Loving Big Love doesn’t blind me to its faults. All fans ask of a longform series is that its narrative keep chugging forward without too many multi-episode derailments (remember the half-season of The Sopranos dedicated to Vito Spotafore, the gay Mafioso?) and that its characters, however garish their emotional contours, follow their own logic. For viewers, no less than for the Henricksens, Big Love has demanded many tests of faith. The Casino arc lasted nearly a season, which was fine—but why drop it, in favor of the State Senate plot, with hardly an explanatory look back? And Bill: did he not see that running his Senate campaign as a regular Mormon, then in his acceptance speech announcing that he was a polygamist, might smack of defrauding the voters? That’s like Barack Obama telling the Grant Park crowd, on election night 2008, “And by the way, I am a Muslim.”

Lately the show has spent a few episodes on the question of Bill and Barb’s divorce. The legal sundering has its roots in Nicki’s insistence that her daughter Cara Lynn be officially brought into the fold; thus she and Bill must marry. But Bill and Barb could have adopted Cara Lynn and kept the martial status quo.
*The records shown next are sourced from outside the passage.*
* α-GeSe (space group #62): rev-vdW-DF2 net magnetization 0.00 μ_B/atom
* 3R-CuFeO2, gap: HSE06, wavelength: 589, thickness: 50: r2SCAN+U with independent particles and HSE06's gap, at long wavelengths independent-particle refractive index in the long-wavelength limit 2.50, Δn(ω→0) in the IPA 0.130
* Fe5Ni7 (space group C2/m): DFT-r2SCAN maximum magnetic moment on an individual atom 3.01 Bohr magnetons, spontaneous magnetization 1.68 T, absolute value of the spin polarization at EF 57 %, E(lowest non-FM order) − E(FM) 65 meV per magnetic atom
* Sc6CN2 (space group #12): r2SCAN with the coupling to phonons γ (r2SCAN) 13.61 mJ/(mol K²)
* Y3InSe6 (space group #36): Boltzmann equation in r2SCAN+rVV10 fractional contribution of intermode tunnelling to κph at T = 300 K from the phonon Boltzmann equation in r2SCAN 9.32 %, κL anisotropy (max/min) at 300 K from the r²SCAN phonon BTE 1.48, lowest directional κL at 300 K (r2SCAN, phonon BTE) 1.68 W/m-K, mean fractional phonon linewidth at T = 300 K from r²SCAN Boltzmann transport calculations 1.47 %, isotropically averaged lattice contribution to the thermal conductivity at 300 K (vdW-corrected r2SCAN) 2.14 W/m-K
* Sn4SbTe3 (space group I4/mmm): DFT-r2SCAN spectral bandwidth of optical hyperbolicity 0.00 eV, CIELAB chroma C*ab 3, L* value 88, colour coordinate a* 2, b* -2, plasma energy (minimum over polarisation directions) 2.89 eV
* O3-NaTiO2 (space group #166): r2SCAN+DMFT at 600 K with no U on the anions, paramagnetic DMFT energy of the lowest plasmon for the most conductive or the average polarisation 1.96 eV
* BaH(OH) (space group #129): DFT-r2SCAN net magnetization 0.00 μ_B/atom
* Fe6Si2B (space group #189): DFT-r2SCAN maximum magnetic moment on an individual atom 2.45 Bohr magnetons, spontaneous magnetization 1.61 T, absolute value of the spin polarization at EF 47 %, E(lowest non-FM order) − E(FM) 61 meV per magnetic atom
* Na4Cu3FeO8 (space group R-3m), temperature: 300, mass of: Fe, mass: 12.0: Boltzmann equation in r2SCAN+U, with Fe's mass set to 12 (remark: without scattering by spins) b-axis lattice thermal conductivity κl at T = 300 K from Boltzmann transport theory in r2SCAN+U, with one element assigned a different mass 14.52 W/m-K, c-axis lattice thermal conductivity at 300 K from the Boltzmann transport equation in r2SCAN+U with the atomic mass of one element modified 9.06 W/m-K
* Ti4NiBi2 (space group #140), gap: HSE06, wavelength: 365, period: 100, width: 30, height: 150: r2SCAN+rVV10, with independent particles optical constant n of the film at a wavelength of 365 nm 2.94, thin-film extinction coefficient (k) at λ = 365 nm 2.60
* In2Ta3S6 (space group R32): DFT-r2SCAN calculated density 6.49 g/cm^3, decomposition energy (negative if stable) 0 meV per atom, cohesive energy of the solid 5.29 eV/atom, total DOS at the Fermi energy 0.24 per eV per atom
* ordered CdSe0.75S0.25 (space group #121): DFT-HSE06 calculated VBM–CBM gap 1.65 eV
* Zr5Ga3 (space group #193): DFT-r2SCAN heat of formation -0.58 eV/atom
* Lu6WO12 (space group #148): DFT-HSE06 calculated VBM–CBM gap 4.50 eV
* Ti5Ru3(110) slab (space group #123): DFT-r2SCAN work function φ 4.39 eV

Further, for Bill to have a public divorce from the person the State of Utah considers his one wife puts him and the family in a needless controversy. (Maybe he should divorce Margene too; then his marital status would be above reproach.) This is one more example of the show’s producers being seized by some bizarre testimony and, like Bill, acting on that impulse. It’s one reason I sometimes feel the show slipping away from me.

Now that I’ve delivered the sermon, I’ll give my blessing. For all its wanderings and internal contradictions, Big Love is still a cogent, coherent organism. Five years in, the show has kept faithful to its central mission: presenting a unique but ordinary family with identifiable dilemmas, grievances and warmth. Containing as many as 40 scenes in each weekly hour, it never feels hurried or slapdash. Its writer-producers’ confidence and the perfectly pitched performances (Jeanne Tripplehorn as Barb has been this season’s standout) still make for terrific viewing. In the final four episodes before the show shutters, Barb and Bill may divorce—and who knows what malefic mischief Albie will let loose? I’m no Mormon, but I still pray that Big Love could go on forever.